Health and Human Services Secretary Robert F. Kennedy Jr. has been at the center of a few controversies, and the latest is focused on his choice in gym attire: blue jeans.
“Why are you wearing jeans to the gym?” asked an X user this week when Kennedy posted about the “Pete & Bobby Challenge” (100 pushups and 50 pullups in under 10 minutes) he’s spearheading with Defense Secretary Pete Hegseth. A video in Kennedy’s post does show the HHS leader doing pushups and pullups in jeans.
It’s also not the first time he’s been seen working out in denim. Another video of Kennedy working out in blue jeans was circulating online last August.
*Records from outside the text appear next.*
Calculated properties

DFT-r2SCAN run on hexagonal GaN2Zr3 [P63/mmc, #194] finished: volume = 14.7 Å³ per atom
r²SCAN+rVV10 run on trigonal AsTe5 [P-3m1, #164], ISPIN = 1 finished: volume = 29.7 Å³ per atom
LuAu2 (space group I4/mmm) by PET-OMAD-S (machine-learned potential) → mean atomic volume 19.4 Å^3/atom
hcp Sc (space group P63/mmc), at 3 GPa by SevenNet-0 (machine-learned potential) → mean atomic volume 23.4 Å^3/atom; vs observed: Sc (P63/mmc) at ambient pressure: volume 25.00 Å³/atom (diffraction)
rock-salt NaF (space group Fm-3m), under an applied pressure of 4.5 GPa by LDA → mean atomic volume 10.5 Å^3/atom; vs observed: NaF (Fm-3m) at ambient pressure: volume 12.44 Å³/atom (303 K, diffraction)
ScGaAl2N4 (space group P4mm) by MS2 → mean atomic volume 9.5 Å^3/atom
4H-Ag (space group P6_3/mmc) by PBE+rVV10L → mean atomic volume 17.4 Å^3/atom; vs observed: volume 18.04 Å³/atom (diffraction)
antifluorite Na2Se (space group Fm-3m), uniaxial [001] strain of +3% by rSCAN → mean atomic volume 26.4 Å^3/atom; vs observed: unstrained Na2Se (Fm-3m): volume 26.31 Å³/atom (diffraction)
rhombohedral GeTe, (0001) biaxial strain, ε = +0.75% by rSCAN → mean atomic volume 28.1 Å^3/atom; vs observed: unstrained GeTe (Fm-3m): volume 27.27 Å³/atom (diffraction)
YP (space group Fm-3m) by LDA → mean atomic volume 21.4 Å^3/atom; vs observed: volume 22.69 Å³/atom (diffraction)
MgZn3O4 (space group Pm-3m) by SCAN → mean atomic volume 9.6 Å^3/atom
V3NbN4 (space group P4/mmm) by PBEsol → mean atomic volume 9.1 Å^3/atom
ZrVN (space group P4/nmm) by r2SCAN → mean atomic volume 12.7 Å^3/atom
c-BN by PBE → mean atomic volume 5.9 Å^3/atom; vs observed: volume 5.91 Å³/atom (diffraction)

Computed values

AuZn5 [P-62m]
functional: MACE-MPA-0 (machine-learned potential)
incompressibility: 87 GPa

Task: estimate the r2SCAN with semicore states result for an O atom (bonded to 1 In and 2 Ga at 1.81 to 2.21 Å) in low-density amorphous InGaZnO4 (4.75 g/cm³) (defect-free, quenched sample 1) (remark: such values missed their lab check; a learned potential made the glass).
Answer: C_Q(¹⁷O) 5.10 MHz

Q: What does r2SCAN meta-GGA give for an O atom (bonded to 1 In and 2 Ga; to 1 In, 2 Ga and 1 Zn without the defect; 2.48 Å from the defect) at an O vacancy (charge 0; the missing O was bonded to 2 In and 1 Ga; nearest metals In at 2.2 Å, In at 2.3 Å, Ga at 2.9 Å, In at 3.0 Å and Zn at 3.4 Å) in amorphous In-Ga-Zn oxide (In:Ga:Zn = 2:3:1) (remark: such values missed their lab check; a learned potential made the glass; it may ionize in a larger cell)?
A: The C_Q(¹⁷O) is 3.22 MHz and the electric field gradient asymmetry parameter is 0.46.

Task: estimate the r2SCAN meta-GGA result for an O atom (bonded to 1 In and 2 Ga at 1.83 to 2.17 Å) in amorphous In-Ga oxide (In:Ga = 1:2) (defect-free, quenched sample 2) (remark: such values missed their lab check; a learned potential made the glass).
Answer: C_Q(¹⁷O) 4.93 MHz and electric field gradient asymmetry parameter 0.59

Task: estimate the r2SCAN meta-GGA result for an O atom (bonded to 2 In and 1 Ga at 1.84 to 2.13 Å) in amorphous indium gallium zinc oxide with an atomic ratio of In:Ga:Zn = 1:2:1 (defect-free, quenched sample 3) (remark: such values missed their lab check; a learned potential made the glass; the sign means little, as η is near 1).
Answer: C_Q(¹⁷O) 4.77 MHz and electric field gradient asymmetry parameter 0.92

Task: estimate the LAK on r2SCAN geometries result for an O atom (bonded to 1 In and 3 Zn at 1.91 to 2.24 Å) in amorphous InZnO_x (In/Zn = 1/3) (defect-free, quenched sample 3) (remark: such values missed their lab check; a learned potential made the glass).
Answer: C_Q(¹⁷O) 2.04 MHz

With an abundance of workout wear and athleisure available out there, jeans are not the most popular choice for exercise apparel, although they were initially developed as workwear for laborers, according to Levi Strauss & Co. Sami Reiss wrote a piece for GQ this April looking into people who decide to lift weights in Levi’s (and other brands of jeans).
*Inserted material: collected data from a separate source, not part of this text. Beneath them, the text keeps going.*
## Ge₄SnV₃ in P4̄3m, on the lattice of SnSi3Ge4
PBEsol results
N(E) within ~0.2 eV of EF: 1.050 states/eV per atom
spin polarisation in the vicinity of the Fermi level: 81.20 %
largest single-site spin moment (m_max): 0.909 μB

## CoNiPdPt in Cmmm
PET-OMat-S (machine-learned potential) results
VRH shear modulus G: 69.66 GPa
VRH Young's modulus: 185.1 GPa

## NbMo2CrN4 in P-6m2
r²SCAN results
N(E) within ~0.2 eV of EF: 0.465 states/eV per atom

## AuPd₃ in Pm3̄m, on the lattice of Cu3Au
PBEsol results
Fermi-surface average of vF: 3.480 10⁵ m/s

## alpha-rhombohedral B, +1.5% uniaxial strain along [1-100]
LDA results
atomic volume: 7 A^3/atom
experimental value: unstrained B (R-3m): volume 7.32 Å³/atom (diffraction)

## GaNiPtRe in F4̄3m, on the lattice of MnPtNiGa
r²SCAN results
net magnetization: 0.4 μ_B/atom

## ordered In₀.₅Al₀.₅P in Ima2
SevenNet-l3i5 (machine-learned potential) results
energy relative to the R3m ordering: -10.51 meV per atom

## CNbSiZr in R3m
PET-OMat-S (machine-learned potential) results
atomic volume: 15 A^3/atom

## ordered Ga₀.₅Al₀.₅P in P4̄m2, +1.2% biaxial strain in the (110) plane
PBEsol results
total energy per atom referenced to zero strain: 2.273 meV per atom
mean in-plane stress (negative in compression): 1.538 GPa

## Ga₂InN₃ in I4̄m2
PBEsol results
ρ_calc: 6.486 g/cm³
average nearest-neighbor distance: 1.991 Å
a-axis lattice constant: 3.283 Å
lattice parameter c: 14.07 Å
average distance from the N site to its 4 nearest neighbors: 2.020 Å

## O₈SnTiZr₂ in I4̄2m
PBE results
hole conductivity effective mass (directional harmonic mean): 2.097 m_e

## CoIrO₆Sb₂ in P4mm
rev-vdW-DF2 results
net magnetization: 0.3 μ_B/atom

## ZrTi2Mo3N6 in P3m1
SevenNet-l3i5 (machine-learned potential) results
ΔEf: -0.9 eV per atom

## HfO₈V₃ in P4̄m2
PBEsol results
net magnetization: 0.2 μ_B/atom

## Te₅Tl₂ in I4/m
PBE results
atomic volume: 37 A^3/atom

## Cd2SSe in P-4m2, -1.5% biaxial strain in the (001) plane
HSE06@PBE results
calculated Eg^dir: 1.606 eV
When an MFM capacitor at V = 0 (film: Pca21 Hf₀.₅Zr₀.₅O₂ (111), both electrodes: Ru (0001)) (6 cation planes thick, ordered alloy, hcp Ru strained to fit the film, abrupt single-domain model, polarization counted from cubic fluorite, with Y in place of all the outermost cations and 1/2 O removed for each outermost cation at its top interface, polarized away from the top interface) is calculated with PBEsol on r²SCAN+rVV10 geometries (remark: not checked against measurements), the top-interface n-type SBH change from its stoichiometric value is 0.67 eV.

Calculated properties

Compound	Symmetry	Method	Result
rubidium gallium zirconium chloride (RbGaZrCl₆)	P3̄1c, no. 163	r2SCAN+rVV10	in-plane electron effective mass m*ab 18 m₀; electron mass parallel to the c-axis 23 m₀
strontium tantalum oxide (Sr₂Ta₂O₇)	Cmc2₁, no. 36	r2SCAN meta-GGA	me*[100] 0.43 m₀; electron mass parallel to the c-axis 1.7 m₀; conduction-band effective mass along b 3.2 m₀
RbCaP₃O₉	P6̄c2, no. 188	r2SCAN meta-GGA	in-plane electron effective mass m*ab 0.53 m₀; electron mass parallel to the c-axis 0.57 m₀
Cs₂CaP₂O₆	R3̄m, no. 166	r2SCAN meta-GGA	in-plane electron effective mass m*ab 0.90 m₀; electron mass parallel to the c-axis 0.77 m₀
hafnium chloride (HfCl₄)	P2/c, no. 13	r2SCAN+rVV10	electron mass parallel to the c-axis 2.0 m₀; conduction-band effective mass along b 4.5 m₀; effective electron mass along a* 5.4 m₀
BeCdGe2As4	I-4	r2SCAN meta-GGA	in-plane electron effective mass m*ab 0.22 m₀; electron mass parallel to the c-axis 0.28 m₀
holmium yttrium actinium oxide (HoYAc₂O₆)	P2₁/c, no. 14	r2SCAN meta-GGA	out-of-plane (⊥ ab) electron effective mass m* 0.35 m₀; conduction-band effective mass along b 0.38 m₀; me*[100] 0.39 m₀
Sr₂CrO₃Br	P4/nmm, no. 129	r2SCAN+U+rVV10	in-plane electron effective mass m*ab 4.7 m₀; electron mass parallel to the c-axis 2.6 m₀
AgGeF₆	P1̄, no. 2	r2SCAN meta-GGA	me*[100] 28 m₀
Na₃Np₂SbTe₆	C2/m, no. 12	r2SCAN+rVV10	conduction-band effective mass along b 0.81 m₀; effective electron mass at 7° to the a* axis 0.86 m₀; me* at 7° from c 1.2 m₀
BaCaOsO6	P312	r2SCAN meta-GGA	in-plane electron effective mass m*ab 1.9 m₀; electron mass parallel to the c-axis 1.2 m₀
PdO2	R-3m	r2SCAN+rVV10	in-plane electron effective mass m*ab 1.0 m₀; electron mass parallel to the c-axis 1.5 m₀
CaMgSi	P4/nmm	r2SCAN meta-GGA	in-plane electron effective mass m*ab 0.24 m₀; electron mass parallel to the c-axis 0.98 m₀
Al₂TeSCl₂	Cm, no. 8	r2SCAN+rVV10	conduction-band effective mass along b 0.19 m₀; me* at 13° from c 1.6 m₀; effective electron mass at 13° to the a* axis 4.5 m₀
NaAgMoBr6	P-31c	r2SCAN+U+rVV10	in-plane electron effective mass m*ab 1.7 m₀; electron mass parallel to the c-axis 1.1 m₀
Sr₅N₂Se₂	C2/m, no. 12	r2SCAN+rVV10	me* at 10° from c 0.23 m₀; conduction-band effective mass along b 0.34 m₀; effective electron mass at 10° to the a* axis 0.39 m₀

Simulation summary

## low-density a-InGaZnO4 model with ρ = 5.53 g·cm⁻³, In atom (bonded to 6 O; 3.75 Å from the defect) at an O vacancy holding one H (charge -1; as H on metal; the missing O was bonded to 2 In and 1 Zn; nearest metals Zn at 1.7 Å, In at 1.7 Å, In at 2.3 Å, Zn at 3.2 Å and In at 3.3 Å)
HSE06 on r2SCAN geometries results
remark: such values missed their lab check, which had only other elements; a learned potential made the glass; metals trap two of the electrons, and in HSE06 such forms are almost never as stable as charge +1
C_Q(¹¹⁵In): 238 MHz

- hexagonal FeYO$_{3}$ in P6$_{3}$/mmc, #194, +1.5% biaxial strain in the (0001) plane: DFT-LDA (remark: not the ground state; doubtful) V/N 11.8 A^3/atom [observed: unstrained FeYO3 (Pnma): volume 11.19 Å³/atom (diffraction)]
- Ga2PBr in P-6m2: rev-vdW-DF2 V/N 29.7 A^3/atom
- bcc Fe in Im-3m, #229: DFT (PBE) V/N 11.4 A^3/atom [observed: volume 11.78 Å³/atom (diffraction)]
- hexagonal ordered SrBr$_{1.5}$I$_{0.5}$ in P-6m2, #187, +0.75% biaxial strain in the (10-10) plane: DFT-LDA V/N 45.7 A^3/atom
- wurtzite GaAs, -0.75% biaxial strain in the (0001) plane: PET-OMAD-S (machine-learned potential) V/N 22.4 A^3/atom [observed: unstrained GaAs (F-43m): volume 22.59 Å³/atom (diffraction)]
- hexagonal La$_{2}$O$_{3}$, +3% uniaxial strain along [11-20]: DFT (PBE) V/N 16.9 A^3/atom [observed: unstrained La2O3 (Ia-3): volume 18.62 Å³/atom (diffraction)]
- tetragonal Bi$_{2}$O$_{2}$Te in I4/mmm, #139: r2SCAN meta-GGA V/N 20.3 A^3/atom
- hcp Pd: TPSS V/N 14.9 A^3/atom [observed: Pd (Fm-3m): volume 14.75 Å³/atom (diffraction)]
- monoclinic Cu$_{2}$H$_{2}$OS in Pm, #6: DFT (PBE) (remark: doubtful) V/N 11.9 A^3/atom
- ScInN2 in C2/m: DFT (PBEsol) V/N 11.9 A^3/atom
- monoclinic Cd$_{3}$PbSe$_{2}$Te$_{2}$ in Pm, #6: SevenNet-l3i5 (machine-learned potential) V/N 35.6 A^3/atom
- Li2AgPb in F-43m: PET-OMAD-S (machine-learned potential) V/N 18.3 A^3/atom [observed: volume 18.61 Å³/atom (diffraction)]
- hexagonal MoNbS$_{4}$ in P-6m2, #187, -0.5% uniaxial strain along [1-100]: PBE+D3(BJ) V/N 17.9 A^3/atom
- cubic Cr$_{2}$CoO$_{4}$ in F-43m, #216: DFT (PBE) V/N 10.5 A^3/atom [observed: Cr2CoO4 (Fd-3m): volume 10.34 Å³/atom (diffraction)]
- B1 KH: PET-MAD-S 1.6 (machine-learned potential) V/N 22.4 A^3/atom [observed: volume 23.15 Å³/atom (diffraction)]
- rhombohedral ordered AlP$_{0.375}$As$_{0.625}$ in R3m, #160, -1% biaxial strain in the (0001) plane: PET-OMAD-S (machine-learned potential) V/N 21.6 A^3/atom
- hexagonal CrSi$_{2}$, at 1.5 GPa: PET-OMAD-S (machine-learned potential) V/N 11.5 A^3/atom [observed: CrSi2 (P6422) at ambient pressure: volume 12.02 Å³/atom (diffraction)]
- tetragonal Y$_{2}$GaSc$_{2}$N$_{5}$ in I4/mmm, #139, +1% uniaxial strain along [100]: PET-MAD-S 1.6 (machine-learned potential) V/N 12.7 A^3/atom
- rhombohedral Sb in R-3m, #166, +1.5% biaxial strain in the (0001) plane: DFT (PBEsol) V/N 30.2 A^3/atom [observed: unstrained Sb (R-3m): volume 30.14 Å³/atom (diffraction)]
- layered LiCoO2 in R-3m, #166, +3% equibiaxial strain in (0001): vdW-DF2 V/N 9.2 A^3/atom [observed: unstrained LiCoO2 (R-3m): volume 8.04 Å³/atom (298 K, diffraction)]
- rhombohedral Al$_{3}$LuO$_{6}$ in R3, #146, +1.6% uniaxial strain along [1-100]: PET-MAD-S 1.6+D3(BJ) (machine-learned potential) V/N 9.5 A^3/atom
- cubic perovskite MoSrO$_{3}$: PET-MAD-S 1.6 (machine-learned potential) V/N 12.5 A^3/atom
- cubic Al$_{7}$Pt$_{3}$ in Im-3m, #229: EAM (force field) V/N 16.8 A^3/atom
- orthorhombic NbLiO$_{3}$ in Amm2, #38: DFT (PBE) V/N 12.7 A^3/atom [observed: NbLiO3 (R3c): volume 10.62 Å³/atom (293 K, diffraction)]
- monoclinic ordered Ga$_{1.5}$Al$_{0.5}$O$_{3}$ in Cm, #8, +2% uniaxial strain along [001]: SevenNet-0+D3(BJ) (machine-learned potential) V/N 10.4 A^3/atom
- tetragonal Ni$_{2}$Co$_{2}$FeAl$_{3}$ in I4mm, #107, +0.8% uniaxial strain along [100]: DFT (PBEsol) V/N 11.5 A^3/atom
- orthorhombic PtPd$_{2}$Fe in Pmmm, #47: EAM (force field) V/N 13.8 A^3/atom
- Sb2AlAs3 in P3m1: r2SCAN meta-GGA (remark: doubtful: it relaxed to a cell whose proportions differ from the given one's by over 8%) V/N 32.3 A^3/atom
- hexagonal GaN, +3% biaxial strain in the (0001) plane: r2SCAN meta-GGA V/N 12.0 A^3/atom [observed: unstrained GaN (P63mc): volume 11.52 Å³/atom (diffraction)]
- TiMoCo4 in P-6m2: EAM (force field) V/N 13.1 A^3/atom
- orthorhombic ordered Zn$_{0.5}$Hg$_{0.5}$Se$_{0.5}$Te$_{0.5}$ in Pmm2, #25, -1% biaxial strain in the (100) plane: DFT (PBE) V/N 29.6 A^3/atom
- Cd3Tl in R-3m: LAK V/N 28.2 A^3/atom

“It’s confounding,” Reiss wrote. “Why would a strong lifter favor denim, which isn’t designed for workouts and can inhibit movement? Why is this mythical figure – similar to the kid who wears shorts all through winter – omnipresent at every gym? And why, in an era when we have so many optimized activewear options, are guys even lifting in jeans in the first place?”
He noted that some gyms even kick out jeans-clad patrons, citing concerns about the rivets on equipment. However, Reiss said that Kennedy isn’t alone – Lenny Kravitz and wrestler Stone Cold Steve Austin are known to don jeans for a workout, as well as some fitness influencers.

So, why does Kennedy wear jeans at the gym? Fox News asked him this week, and the answer was pretty simple.
“I just started doing that a long time ago, because I would go hiking in the morning and then I would go straight to the gym,” Kennedy said. “And, I found it was convenient and now I’m used to it, so I just do it.”
Kennedy is encouraging more Americans to hike – he says that he does every day – and to generally get more active as part of his “Make America Healthy Again” agenda. According to the HHS secretary, everyone should try to get in a 15-minute walk outside every day.
While Kennedy managed to finish the “Bobby & Pete Challenge” in under six minutes while wearing dungarees, not everyone has to get their exercise in donning their favorite jeans. Kennedy has recommended that Americans wear devices such as FitBits and AppleWatches to help improve their activity levels, however.